File Indexation

From Raw Files to Indexed Documents

This guide covers creating EliseFiles from provider items, understanding the indexation lifecycle, and working with AI-extracted ontologies. Make sure you have files in a provider first -- see Managing Provider Items.

The Indexation Flow

Creating an EliseFile is the step that transforms a raw file in storage into an intelligent, searchable document. The flow looks like this:

You create an EliseFile by referencing a provider item (provider ID, path, name)
The platform indexes the file asynchronously (parses content, extracts structure)
Ontologies are automatically computed (AI-extracted concepts and metadata)

Creating an EliseFile

Create an EliseFile from a file that already exists in a provider. The request references the source provider and file location.

cURL
Python (httpx)
R
SDK

curl -X POST "https://<api-domain>/api/core/files" \
  -H "Authorization: Bearer <your-pat>" \
  -H "Content-Type: application/json" \
  -d '{
    "providerId": "550e8400-e29b-41d4-a716-446655440000",
    "key": "reports/research-paper.pdf"

Brief:
According to the file indexation guide, which three details of a provider item are referenced when you create an EliseFile?

Dataset content:
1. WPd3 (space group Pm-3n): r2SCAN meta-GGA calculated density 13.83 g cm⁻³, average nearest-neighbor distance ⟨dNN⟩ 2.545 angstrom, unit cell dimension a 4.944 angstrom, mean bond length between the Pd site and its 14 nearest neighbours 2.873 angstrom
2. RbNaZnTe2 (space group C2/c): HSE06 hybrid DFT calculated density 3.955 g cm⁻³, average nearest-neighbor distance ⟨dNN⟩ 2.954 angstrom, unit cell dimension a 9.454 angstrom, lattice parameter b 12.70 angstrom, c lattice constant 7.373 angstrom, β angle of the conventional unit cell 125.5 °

--

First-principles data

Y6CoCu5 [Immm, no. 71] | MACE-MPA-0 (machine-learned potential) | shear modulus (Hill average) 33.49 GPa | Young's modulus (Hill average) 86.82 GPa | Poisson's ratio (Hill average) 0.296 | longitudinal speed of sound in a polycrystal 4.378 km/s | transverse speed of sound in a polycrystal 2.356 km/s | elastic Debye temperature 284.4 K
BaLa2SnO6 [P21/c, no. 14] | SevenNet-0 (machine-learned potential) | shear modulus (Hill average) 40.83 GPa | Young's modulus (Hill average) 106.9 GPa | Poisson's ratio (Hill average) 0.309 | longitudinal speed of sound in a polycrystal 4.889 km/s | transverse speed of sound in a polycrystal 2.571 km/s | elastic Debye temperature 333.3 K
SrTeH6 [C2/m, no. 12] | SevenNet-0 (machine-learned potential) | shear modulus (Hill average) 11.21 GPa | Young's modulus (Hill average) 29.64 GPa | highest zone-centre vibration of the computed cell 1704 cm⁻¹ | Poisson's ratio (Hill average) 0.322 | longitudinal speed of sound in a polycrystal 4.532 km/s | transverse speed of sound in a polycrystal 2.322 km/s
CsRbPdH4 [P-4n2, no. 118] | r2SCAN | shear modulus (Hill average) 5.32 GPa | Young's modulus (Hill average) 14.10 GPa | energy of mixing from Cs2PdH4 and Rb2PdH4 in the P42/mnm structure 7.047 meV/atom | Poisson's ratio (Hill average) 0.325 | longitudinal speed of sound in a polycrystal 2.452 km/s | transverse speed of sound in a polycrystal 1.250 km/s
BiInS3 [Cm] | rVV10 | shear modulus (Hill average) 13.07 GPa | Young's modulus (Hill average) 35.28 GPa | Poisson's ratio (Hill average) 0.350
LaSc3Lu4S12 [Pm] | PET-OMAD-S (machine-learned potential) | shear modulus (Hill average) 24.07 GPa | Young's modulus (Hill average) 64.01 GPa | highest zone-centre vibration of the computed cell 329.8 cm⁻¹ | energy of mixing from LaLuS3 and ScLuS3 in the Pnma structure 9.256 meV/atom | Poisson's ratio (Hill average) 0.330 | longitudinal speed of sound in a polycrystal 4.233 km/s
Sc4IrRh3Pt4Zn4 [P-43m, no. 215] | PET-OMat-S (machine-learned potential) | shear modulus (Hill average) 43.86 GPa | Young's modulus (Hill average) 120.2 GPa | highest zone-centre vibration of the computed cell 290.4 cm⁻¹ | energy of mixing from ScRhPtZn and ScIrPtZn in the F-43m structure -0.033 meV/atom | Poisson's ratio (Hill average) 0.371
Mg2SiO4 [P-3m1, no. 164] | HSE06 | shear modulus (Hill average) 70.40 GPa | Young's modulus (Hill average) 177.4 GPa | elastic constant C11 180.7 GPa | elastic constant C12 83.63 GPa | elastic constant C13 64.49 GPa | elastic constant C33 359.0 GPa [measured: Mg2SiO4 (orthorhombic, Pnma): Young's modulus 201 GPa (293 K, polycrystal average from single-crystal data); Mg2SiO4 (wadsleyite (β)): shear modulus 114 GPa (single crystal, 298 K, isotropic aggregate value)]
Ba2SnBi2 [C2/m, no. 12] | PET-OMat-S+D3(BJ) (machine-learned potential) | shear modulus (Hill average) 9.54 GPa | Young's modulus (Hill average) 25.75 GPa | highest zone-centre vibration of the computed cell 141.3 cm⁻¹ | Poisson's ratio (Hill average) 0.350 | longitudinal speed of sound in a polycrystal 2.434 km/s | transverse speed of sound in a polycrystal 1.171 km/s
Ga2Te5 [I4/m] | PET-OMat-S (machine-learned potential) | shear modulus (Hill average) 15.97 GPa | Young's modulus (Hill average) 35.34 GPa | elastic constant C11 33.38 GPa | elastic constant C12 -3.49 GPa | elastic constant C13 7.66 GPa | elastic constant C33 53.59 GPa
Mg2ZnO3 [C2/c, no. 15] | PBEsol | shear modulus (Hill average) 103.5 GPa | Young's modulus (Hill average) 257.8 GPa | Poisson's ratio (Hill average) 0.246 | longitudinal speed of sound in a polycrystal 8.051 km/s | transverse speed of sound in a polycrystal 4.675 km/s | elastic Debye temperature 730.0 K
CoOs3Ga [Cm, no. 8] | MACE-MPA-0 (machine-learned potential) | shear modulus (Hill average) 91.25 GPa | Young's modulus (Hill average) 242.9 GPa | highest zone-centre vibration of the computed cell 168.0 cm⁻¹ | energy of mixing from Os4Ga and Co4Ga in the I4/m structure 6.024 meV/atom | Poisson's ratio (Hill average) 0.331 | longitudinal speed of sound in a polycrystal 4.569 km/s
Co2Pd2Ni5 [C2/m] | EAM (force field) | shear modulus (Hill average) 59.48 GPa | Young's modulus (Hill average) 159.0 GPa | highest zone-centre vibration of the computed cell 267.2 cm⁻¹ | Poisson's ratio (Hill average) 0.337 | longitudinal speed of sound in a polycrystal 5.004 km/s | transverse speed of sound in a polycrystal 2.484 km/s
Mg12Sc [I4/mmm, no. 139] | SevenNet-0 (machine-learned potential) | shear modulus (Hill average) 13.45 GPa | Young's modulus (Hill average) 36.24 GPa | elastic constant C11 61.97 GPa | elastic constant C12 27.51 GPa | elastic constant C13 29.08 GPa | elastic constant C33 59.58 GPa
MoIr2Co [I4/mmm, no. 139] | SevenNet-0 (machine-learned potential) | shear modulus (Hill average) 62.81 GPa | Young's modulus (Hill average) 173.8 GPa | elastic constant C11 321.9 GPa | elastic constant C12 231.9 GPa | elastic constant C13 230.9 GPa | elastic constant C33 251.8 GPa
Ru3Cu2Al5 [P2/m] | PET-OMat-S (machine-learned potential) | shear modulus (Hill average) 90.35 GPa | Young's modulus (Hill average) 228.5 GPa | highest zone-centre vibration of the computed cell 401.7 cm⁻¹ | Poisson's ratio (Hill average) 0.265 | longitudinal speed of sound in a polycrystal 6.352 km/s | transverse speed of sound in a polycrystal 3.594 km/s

Solution for this task:
The provider ID, path, and name.